One frustrating element of US (Bush/Neocon) Middle East policy is that it is painfully unstable. Once upon a time (actually, only a year ago) we feted Lebanon and its Cedar Revolution as the model for a new, democratic Middle East. Here is what Bush said at the time:
“Across the Middle East — from the Palestinian territories, to Lebanon, to Iraq, to Iran — I believe that the advance of freedom within nations will build the peace among nations. We support the spread of democracy in the Middle East — because freedom leads to peace.”
That peace is in tatters. One moment Lebanon is the future of peace, the next we tacitly support the wrecking of Lebanon’s civilian infrastructure. The question is, what changed? I imagine that the answer from the White House would be “Hezbollah and its kidnapping of Israeli soldiers,” but there’s the rub: Hezbollah is not some new thing, and the Lebanese government has never had any control over them. That is the case now, and it was also the case when we cheered Lebanon’s expulsion of Syria last year. If the policy was to support Lebanese democracy in spite of Hezbollah (as Bush suggested in 2005), it is a monumental betrayal that the policy shifted — without warning — to destroying Lebanese democracy because of Hezbollah.

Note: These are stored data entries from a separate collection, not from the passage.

crystal & theory & result \\
\hline
Zn(0001) on an In2O3(0001) (corundum type) substrate & ML-r²SCAN+rVV10 with HSE06 band edges & Ec − EF at the interface -0.38 eV \\
CrB-type ZrCu (010) surface & ML-r2SCAN meta-GGA & work function 3.60 eV \\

## Rh₉Au₂Pt in P4/mmm, #123
ML-r2SCAN meta-GGA results
C33: 335 GPa

## Ti2RhS4 in Cm
ML-r2SCAN meta-GGA results
C33: 169 GPa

Compound  Space group  Theory  700–1350 nm absorption cross section per volume of a sphere in water in the small-particle limit [μm²/μm³]
Lu6CB2Te3  C2/m  ML-DFT-r2SCAN  6.65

# Machine-learning estimates for real and hypothetical materials

We ran ML-r²SCAN on the a-SiO$_{2}$/a-HfO$_{2}$ interface with Pa–Gd oxide interlayer (cation ratio 50:50) (remark: a learned potential made the glass; this method failed a lab check; the HfO2 is largely crystalline) and found that its gate threshold voltage shift is -0.222 V.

| Formula | Space group | System | Theory | Ionization potential [eV] |
|---|---|---|---|---|
| SrNb2MoO6 | Pca21, no. 29 | (100)-oriented surface | ML-r2SCAN meta-GGA | 2.48 |
| Ra2CdMoO6 | P-4m2, no. 115 | (112)-oriented surface | ML-r2SCAN meta-GGA | 5.52 |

And now for today’s scary quote:
If Israel believed that by bombarding Lebanon it would provoke the rival communities here to turn their anger on to Hezbollah, then the plan appears to have misfired. Even sworn enemies of the Shia militia in the Christian community are heard supporting Hezbollah’s stand against Israel’s invading tanks. Michel Araj, a doctor and former university lecturer, cannot remember having a good word for Hezbollah before, but says: “They are our only resistance. We don’t want to be over-run again.”
The face of Sheikh Hassan Nasrallah, Hezbollah’s leader, is on TV more often than that of Mr Siniora. If there was little prospect of the Government disarming Hezbollah before, it surely has no chance now.